Thursday, May 14, 2015

Church Decline, The Great Commission, and Christian Optimism

Today's gospel reading comes from the last five verses of Matthew, a passage often labeled "The Great Commission." The remaining eleven disciples are sent "to make disciples of all nations" (or "all Gentiles," depending on how you translate the Greek). This is accomplished by baptizing and by "teaching them to obey everything that I have commanded you."

Just over 100 years ago, many people thought the Great Commission was about to be fulfilled. The missionary movement would soon reach every corner and recess of the world, and the 20th Century would indeed be the Christian Century. A magazine by that name still exists. Not so the dreams of a fulfilled Great Commission. This week The Washington Post published a story entitled, "Christianity Faces Sharp Decline as Americans are Becoming Even Less Affiliated with Religion." And the certainty of a century ago erodes a bit more.

For some this simply reinforces the angst that is already prominent in American Christianity, one more bit of confirmation that the sky is falling. But I suspect that this angst is as overblown as the confidence of a hundred years previous. Both the confidence and the angst emerged more from the perceived strength or weakness of the nation than from any promise of divine presence and help.

Old notions of a Christian Century were closely connected to American confidence and hubris. Expectations that the 20th Century would be an American Century buttressed hope for a Christian one, and at times it was nearly impossible to separate American hopes of expansion and empire from missionary zeal. Similarly, America's current, shaky self-confidence gets mirrored in today's religious angst. But just because Christendom folded wedded faith to culture doesn't mean God ever did.

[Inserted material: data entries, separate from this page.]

Simulation summary

[DFT (r2SCAN)] amorphous InGaZnO4 of low density (4.75 g/cm³), Zn atom (bonded to 4 O; to 5 O without the defect; 2.60 Å from the defect) at an O vacancy holding two H (charge +2; as one H on metal and a hydroxyl; the missing O was bonded to 2 In, 1 Ga and 1 Zn; nearest metals Ga at 1.9 Å, In at 2.2 Å, In at 2.6 Å, Zn at 2.6 Å and Zn at 3.5 Å) (remark: such values missed their lab check; a learned potential made the glass): ⁶⁷Zn quadrupole coupling constant (C_Q) = -44.7 MHz, asymmetry parameter of the nuclear quadrupole interaction = 0.77
[HSE06 on r²SCAN geometries] amorphous mixed oxide of indium, gallium and zinc in the atomic proportions 3:1:1, Zn atom (neighbours O at 2.04, 2.08, 2.11 and 2.13 Å; H at 1.67 Å; nearest metal Zn at 2.92 Å; 1.67 Å from the defect) at interstitial H (charge -1; as H on metal; nearest metals Zn at 1.7 Å, In at 1.9 Å, In at 3.0 Å, In at 3.3 Å and Ga at 3.4 Å) (remark: such values missed their lab check; a learned potential made the glass; usually not the lowest form at this charge): ⁶⁷Zn quadrupole coupling constant (C_Q) = 19.3 MHz, asymmetry parameter of the nuclear quadrupole interaction = 0.82
[DFT (r2SCAN)] amorphous In-Zn oxide (In:Zn = 1:3), Zn atom (bonded to 4 O; 2.25 Å from the defect) at interstitial H (charge +1; as a hydroxyl; nearest metals Zn at 2.3 Å, Zn at 2.4 Å, Zn at 2.4 Å, Zn at 2.6 Å and Zn at 2.6 Å) (remark: such values missed their lab check; a learned potential made the glass; the sign means little, as η is near 1): ⁶⁷Zn quadrupole coupling constant (C_Q) = 18.4 MHz, asymmetry parameter of the nuclear quadrupole interaction = 0.94
[HSE06 on r²SCAN geometries] amorphous mixed oxide of indium, gallium and zinc in the atomic proportions 2:2:1, Zn atom (bonded to 5 O; to 4 O without the defect; 3.75 Å from the defect) at interstitial H (charge -1; as H on metal; nearest metals Zn at 1.6 Å, In at 2.0 Å, In at 3.3 Å, Ga at 3.4 Å and In at 3.6 Å) (remark: such values missed their lab check; a learned potential made the glass; usually not the lowest form at this charge; includes a lasting rearrangement of the glass): ⁶⁷Zn quadrupole coupling constant (C_Q) = 12.8 MHz
[HSE06 on r²SCAN geometries] In-Zn-O in the amorphous phase (In:Zn at. ratio 1:2), Zn atom (bonded to 4 O; 2.79 Å from the defect) at interstitial H (charge +1; as a hydroxyl; nearest metals Zn at 2.5 Å, Zn at 2.6 Å, In at 2.6 Å, In at 2.6 Å and Zn at 2.8 Å) (remark: such values missed their lab check; a learned potential made the glass): ⁶⁷Zn quadrupole coupling constant (C_Q) = -11.8 MHz
[HSE06 on r²SCAN geometries] amorphous In-Ga-Zn oxide (In:Ga:Zn = 1:1:4), Zn atom (bonded to 4 O; 2.63 Å from the defect) at interstitial H (charge -1; as H on metal; nearest metals Zn at 1.6 Å, Zn at 1.9 Å, Zn at 2.6 Å, Zn at 2.8 Å and Zn at 2.9 Å) (remark: such values missed their lab check; a learned potential made the glass; usually not the lowest form at this charge; includes a lasting rearrangement of the glass; the sign means little, as η is near 1): ⁶⁷Zn quadrupole coupling constant (C_Q) = 20.1 MHz
[LAK on r²SCAN geometries] amorphous mixed oxide of indium, gallium and zinc in the atomic proportions 5:1:6, Zn atom (bonded to 4 O at 1.94 to 2.07 Å), melt-quench model no. 3, without defects (remark: such values missed their lab check; a learned potential made the glass): ⁶⁷Zn quadrupole coupling constant (C_Q) = 15.9 MHz
[LAK on r²SCAN geometries] amorphous mixed oxide of indium, gallium and zinc in the atomic proportions 1:3:6, Zn atom (bonded to 4 O; to 5 O without the defect; 2.49 Å from the defect) at an O vacancy (charge 0; the missing O was bonded to 1 Ga and 3 Zn; nearest metals Zn at 2.1 Å, Zn at 2.1 Å, Zn at 2.5 Å, Ga at 2.6 Å and Ga at 3.1 Å) (remark: such values missed their lab check; a learned potential made the glass): ⁶⁷Zn quadrupole coupling constant (C_Q) = 27.9 MHz
[DFT (r2SCAN)] amorphous In-Ga-Zn oxide (In:Ga:Zn = 3:1:2), Zn atom (bonded to 4 O; 3.89 Å from the defect) at an O vacancy holding one H (charge +1; as H on metal; the missing O was bonded to 2 In and 2 Zn; nearest metals Zn at 1.8 Å, In at 2.1 Å, In at 2.5 Å, Zn at 2.6 Å and In at 3.1 Å) (remark: such values missed their lab check; a learned potential made the glass): ⁶⁷Zn quadrupole coupling constant (C_Q) = -14.8 MHz, asymmetry parameter of the nuclear quadrupole interaction = 0.86
[LAK on r²SCAN geometries] amorphous mixed oxide of indium, gallium and zinc in the atomic proportions 2:1:1, Zn atom (bonded to 4 O; 3.95 Å from the defect) at an O vacancy holding two H (charge 0; as two H on metals; the missing O was bonded to 1 In, 1 Ga and 2 Zn; nearest metals In at 1.9 Å, Ga at 2.0 Å, Zn at 2.1 Å, Zn at 2.2 Å and Zn at 3.6 Å) (remark: such values missed their lab check; a learned potential made the glass): ⁶⁷Zn quadrupole coupling constant (C_Q) = 36.0 MHz
[DFT (r2SCAN)] amorphous Ga-Zn oxide (Ga:Zn = 1:5), Zn atom (bonded to 4 O; 3.77 Å from the defect) (the higher in coupling of 2 such) at an O vacancy (charge 0; the missing O was bonded to 4 Zn; nearest metals Zn at 1.6 Å, Zn at 1.7 Å, Zn at 1.7 Å, Zn at 1.9 Å and Zn at 3.7 Å) (remark: such values missed their lab check; a learned potential made the glass; the sign means little, as η is near 1): ⁶⁷Zn quadrupole coupling constant (C_Q) = -24.9 MHz, asymmetry parameter of the nuclear quadrupole interaction = 0.98
[LAK on r²SCAN geometries] In-Zn-O in the amorphous phase (In:Zn at. ratio 1:5), Zn atom (bonded to 3 O; 2.37 Å from the defect) at interstitial H (charge +1; as a hydroxyl; nearest metals Zn at 2.4 Å, Zn at 2.4 Å, Zn at 2.4 Å, Zn at 2.5 Å and Zn at 2.5 Å) (remark: such values missed their lab check; a learned potential made the glass): ⁶⁷Zn quadrupole coupling constant (C_Q) = 50.1 MHz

In fact, if by "Christianity" that article in The Washington Post means to speak of discipleship, the sort Jesus commands in his Great Commission, then the headline may even be a factual error. By measuring Christianity largely on the basis of participation in institutional churches, the statistics in the article may actually chart a decline of cultural expectations rather than a decline in faith of any real significance. For decades, the culture propped up church participation, meaning church affiliation was never an accurate measure of the Great Commission's fulfillment.

I have long felt that the demise of "cultural Christianity" was a great opportunity for the Church. (By Church I mean the body of Christ and not any particular denomination or congregation.) We have the chance to consider whether what we do is about following Jesus and his counter-cultural Way, or whether it is a remnant of days when we had been co-opted by the culture for its purposes. And here the measure is not adherents or the number of folks who "believe" in God or Jesus. The measure is discipleship which Jesus describes as obeying "everything I have commanded you."

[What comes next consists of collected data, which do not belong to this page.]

When AgIrNi2O6 [R3] is calculated with MACE-MPA-0 (machine-learned potential), the elastic tensor component C44 is 40.77 GPa and the polycrystalline Poisson's ratio ν (Hill average) is 0.361.
We ran HISS on a (100)-oriented Ag2Cl3Na surface [I4/mmm] (slab thickness = 7.8 Å) and found that its IP is 6.9 eV.
We ran DFT (PBEsol) on a neutral vacant Te site (Va_Te) in Ag3RbTe2 [P-3m1] (relative to the pure elements, supercell of 36 atoms) and found that its ΔE_f is 2.0 eV.
We ran DFT-LDA on a neutral As antisite on the Al site (As_Al) in AlAs6In5 [P-1] (48-atom supercell) and found that its DOS within ~0.4 eV of E_F is 0.493 states/eV per atom.
We ran vdW-DF2 on a (11-20)-oriented AlMg2Pd4Y surface [R-3m] (slab thickness = 11.3 Å) and found that its DOS within ~0.2 eV of E_F is 0.466 states/eV per atom.
When a neutral vacant Cd site (Va_Cd) in Cd2Hg5Te7 [I-4m2] (28-atom supercell) is calculated with r²SCAN+D4, the highest spin magnetic moment among all atomic sites is 0.065 μB.
When a (001)-oriented CuGeHf2 surface [P21/m] (slab thickness = 14.0 Å) is calculated with hybrid DFT (HSE06) (remark: doubtful: it includes the strain energy of another functional's geometry), the surface energy per unit area is 2.4 J m⁻².
When CuIO6Sr [P312] is calculated with MGGAC, the computed gap between the highest occupied and lowest unoccupied levels is 1.426 eV.
We ran hybrid DFT (HSE06) on a (001)-oriented MgY2 surface [Cmcm] (slab thickness = 8.1 Å) and found that its work function Φ is 3.5 eV.
When CdHg2S2Se [Cmc21] is calculated with PET-MAD-S 1.6 (machine-learned potential), the atomic volume is 27 A^3/atom.
When CrCs2Cu2Te4 [C2/m] is calculated with HSE12s, the atomic volume is 31 A^3/atom.
When Ni on the Ir site (Ni_Ir) (site 2 of 3) in CrIr5 [P4/mmm] (1 in every 45 substituted) is calculated with hybrid DFT (HSE06), the energy of substitution is 0.1 eV.
When Al on the Zn site (Al_Zn) in N3Ti4Zn [P63/mmc] (12.5% Al doping) is calculated with DFT (r2SCAN), the lattice parameter a is 2.993 Å, the c is 23.15 Å, the mean distance between the dopant and its 12 nearest neighbours is 2.905 Å and the change in average atomic volume is 0.087 %.
When a nanosheet of Hf4S10Sn [C2/m] (2L) is calculated with HSE06+D3, the EA is 5.2 eV.
We ran optPBE-vdW on the (010) surface of LaIrAl [Pnma] (4.2 Å film) (remark: doubtful: it includes the strain energy of another functional's geometry) and found that its surface energy per unit area is 1.0 J m⁻².
We ran r²SCAN+SOC on Cu on the Rh site (Cu_Rh) in NbRh [P4/mmm] (1 in every 16 substituted) (remark: doubtful: it includes the strain energy of another functional's geometry) and found that its energy of substitution is 0.9 eV.
We ran HSE03 on the (11-20) surface of Pt2NiCuAl6 [P3m1] (8.3 Å film) and found that its computed energy band gap is 0.0 eV.
When Re on the W site (Re_W) (next to 8 W) in ordered W0.75Mo0.25 [Fm-3m] (1 in every 24 substituted) is calculated with hybrid DFT (HSE06) (remark: doubtful), the DOS within ~0.4 eV of E_F is 0.412 states/eV per atom.
We ran BEEF-vdW on Zn on the In site (Zn_In) (6-fold site) in AgIn2Ni3 [P-6m2] (1 in every 12 substituted) (remark: doubtful: it includes the strain energy of another functional's geometry) and found that its energy of substitution is 0.4 eV.
When a (100)-oriented O2V surface [I4/m] (slab thickness = 10.0 Å) is calculated with hybrid DFT (HSE06), the net spin moment is 0.3 Bohr magnetons per atom.
We ran r²SCAN+SOC on a (010)-oriented GeMo3Si5 surface [Imm2] (slab thickness = 19.3 Å) and found that its DOS within ~0.2 eV of E_F is 0.310 states/eV per atom.
We ran GW (G0W0@PBEsol) on the (001) surface of CaTiF6 [Fm-3m] (4.1 Å film) and found that its computed energy band gap is 10.5 eV.
We ran MGGAC on Au on the Mg site (Au_Mg) (site 2 of 3) in Mg3MoO6 [R3] (8.33% Au doping) and found that its total spin moment per cell is 1.002 μB and its highest spin magnetic moment among all atomic sites is 0.542 μB.
When S4SnZr [C2/c] is calculated with DFT-LDA, the atomic volume is 22 A^3/atom.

Congregations are always a messy amalgam of discipleship and culture. This is necessarily the case because we exist in the world. It is quite appropriate for a congregation to use its culture's styles of communication and interpretation in teaching and living out its discipleship. But this cultural connection becomes a problem when the congregation or denomination starts to exist to propagate its culture. This happened in the missionary movement a hundred years ago when converts in sub-Saharan Africa were told they needed to adopt Western clergy attire and Western music and instruments in order to be Christian. And it happens today when congregations imagine that part of their calling is to ensure that their cultural ways of being church survive.

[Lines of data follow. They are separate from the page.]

Calculated properties

| formula | symmetry | case | theory | remark | result | lab value |
|---|---|---|---|---|---|---|
| Ti₆GaAl₅ | C2/m | neutral point defect Al_Ti (next to 6 Al, 2 Ga and 4 Ti), 36-site supercell | DFT-PBEsol | - | N(E) within ~0.4 eV of EF 0.796 states/eV per atom | - |
| Co₄GeSi₃ | R3 | - | DFT-r2SCAN | - | lattice parameter a 6.254 Å; length of lattice vector c 7.713 Å | - |
| TiTaSi₂(1 0 0) slab | Immm | 3.6 Å thick film | DFT-PBE | - | specific surface energy 2.03 J m⁻² | - |
| stannite Cu2MnSnS4 | I-42m | Cd substituting for Cu, 1 in 8 | HSE03 | - | total spin moment per cell 19.08 μ_B; max. atomic spin moment ms 4.125 μ_B | - |
| MnPTe3 | - | Be substituting for P in a sheet, 1 in 6 | DFT-r2SCAN | doubtful | workfunction 4.79 eV | - |
| SnSi₃(112̄0) slab | P3m1 | d_slab = 8.0 Å, hydrogen termination | DFT-PBE | - | electron affinity (EA) 3.16 eV | - |
| LiHg3 | P63/mmc | - | DFT-r2SCAN | doubtful | N(E) within ~0.4 eV of EF 0.252 states/eV per atom | - |
| ceria (CeO₂) | - | (1 1 1)-oriented surface, 6.3 Å thick film | DFT-PBE | - | IP 6.24 eV | CeO2 (Fm-3m): ionisation energy = 7.7 eV (film, (111) face, photoelectron spectroscopy) |
| AuIn(1 1 0) slab | P4/mmm | 10.7 Å thick film | DFT-PBE | - | N(E) within ~0.2 eV of EF 0.329 states/eV per atom | - |
| rutile MgF2 | P42/mnm | In substituting for Mg, 1 in 8 | LAK | - | total spin moment per cell 1 μ_B; max. atomic spin moment ms 0.459 μ_B | - |
| Ga4PN3 | P-43m | Si substituting for N, 1 in 12 | DFT-PBE | - | lattice parameter a 4.859 Å; average distance from the impurity site to the 4 nearest atoms 2.372 Å; ΔV_atom/V_atom 3.794 % | - |
| In₆As₅P | Cm | - | DFT-PBE | doubtful | Hill shear modulus 21.76 GPa; aggregate Young's modulus Y (VRH) 57.05 GPa; VRH Poisson's ratio 0.310; hardness (Vickers, empirical estimate) 3.286 GPa; polycrystalline longitudinal elastic wave velocity vl 3.898 km s⁻¹; transverse sound velocity vt of the polycrystalline aggregate 2.043 km s⁻¹ | - |
| SnPtS4 | P2/m | - | PBE+D3(BJ) | - | volume 20.1 A^3/atom | - |
| BiSbSe₂Te | R3m | ultrathin sheet, 2L | HSE06@PBE | - | IP 5.51 eV | - |
| alpha-Sn | Fd-3m | (311) surface, 12.0 Å film, hydrogen-capped | DFT-PBE | - | distance between the slab's top and bottom atomic planes, not counting H 10.39 Å; minimum pair distance r_min (H atoms omitted) 2.844 Å | - |
| TiS₂ | P3̄m1 | neutral point defect Tiᵢ, 27-site supercell | PBE+D3(BJ) | - | N(E) within ~0.4 eV of EF 0.398 states/eV per atom | - |
| TiRuO₄ | - | (010) slab, ~13 Å thick ({110} of the parent tetragonal lattice), outermost O replaced by Se | DFT-PBEsol | - | calculated band-gap energy 0.00 eV | - |
| KRbSn₂O₃ | R3̄m | - | DFT-PBE | - | volume 23.7 A^3/atom | - |
| W₂MoN₃ | R32 | - | DFT-PBEsol | - | N(E) within ~0.4 eV of EF 0.534 states/eV per atom | - |
| Ni₂Cu₃(0 0 1) slab | C2/m | 4.0 Å thick film | DFT-PBE | - | workfunction 4.60 eV | - |
| MgZnO₂ | P4/mmm | point defect Cu_Zn, biaxial ε∥ = -1.5% on (001), doping level 1/8 | r²SCAN0 | doubtful | calculated max. energy gap near EF 4.421 eV | MgZnO2 (alloy, P63mc): band gap = 4.5 eV (film) |
| VF₄ | P2₁/c | - | DFT (LDA) | doubtful: it includes the strain energy of another functional's geometry | formation energy from the elements -2.95 eV/atom | formation enthalpy = -1403 kJ/mol |
| MgCd2S3 | P63mc | In substituting for Cd (site 2 of 2), 1 in 12 | DFT-r2SCAN | - | lattice parameter a 4.123 Å; length of lattice vector c 20.17 Å; average distance from the impurity site to the 4 nearest atoms 2.634 Å; ΔV_atom/V_atom 1.008 % | - |
| TiMoN₂ | P6̄m2 | neutral point defect V_Ti, 36-site supercell | DFT-PBE | - | average outward relaxation of the first-neighbor shell around the defect 0.084 Å; maximum host-atom displacement 0.086 Å | - |
| Mg₃ZnO₄ | R3̄m | neutral point defect V_O (next to 3 Mg and 3 Zn), 32-site supercell | HSE06+D3(BJ) | - | calculated max. energy gap near EF 2.976 eV; calculated occupied-unoccupied gap 2.976 eV | - |
| MgCdZn2S4 | P3m1 | under +1.5% of biaxial strain in the (0001) plane | HSE06@PBE | - | calculated max. energy gap near EF 2.737 eV; calculated occupied-unoccupied gap 2.737 eV | - |
| Sn3SiC4 | P-43m | - | HSE06@PBE | - | calculated band-gap energy 2.43 eV | - |
| Mg2SiO4 | Fd-3m | neutral Mg vacancy, 56-atom cell | r²SCAN+rVV10 | - | total spin moment per cell 2 μ_B; max. atomic spin moment ms 0.200 μ_B | - |
| orthorhombic PtGe(1 0 0) slab | - | 11.5 Å thick film | DFT-PBEsol | - | specific surface energy 1.55 J m⁻² | - |
| LaPd2Ge2 | I4/mmm | (100) surface, 6.5 Å film | DFT-PBEsol | - | N(E) within ~0.2 eV of EF 0.861 states/eV per atom | - |
| Hf₂ZrS₄Se₂ | C2/m | - | PBE+D3(BJ) | doubtful | average electronic part of the relative permittivity 10.76; direction-averaged n(0) 3.280 | - |
| CuPt-ordered GaInSb₂ | R3m | - | DFT (LDA) | - | lattice parameter a 4.418 Å; length of lattice vector c 21.72 Å; mass density 5.808 g/cm³; mean nearest-neighbor separation 2.665 Å; average distance from In to its 4 nearest neighbors 2.758 Å | - |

This is not a call for churches to junk their pipe organs or embrace whatever the latest fad for attracting people to faith is, far from it. It is a call for us to step back and wonder WHY we do the things we do. Are our activities about faithfully striving to become disciples who obey Jesus and about helping other to become disciples, too? Or do they primarily serve some other purpose? This is critical information because when our efforts are about making disciples, it is hard not to be optimistic. After all, Jesus promises to be with us, and what could be better than that?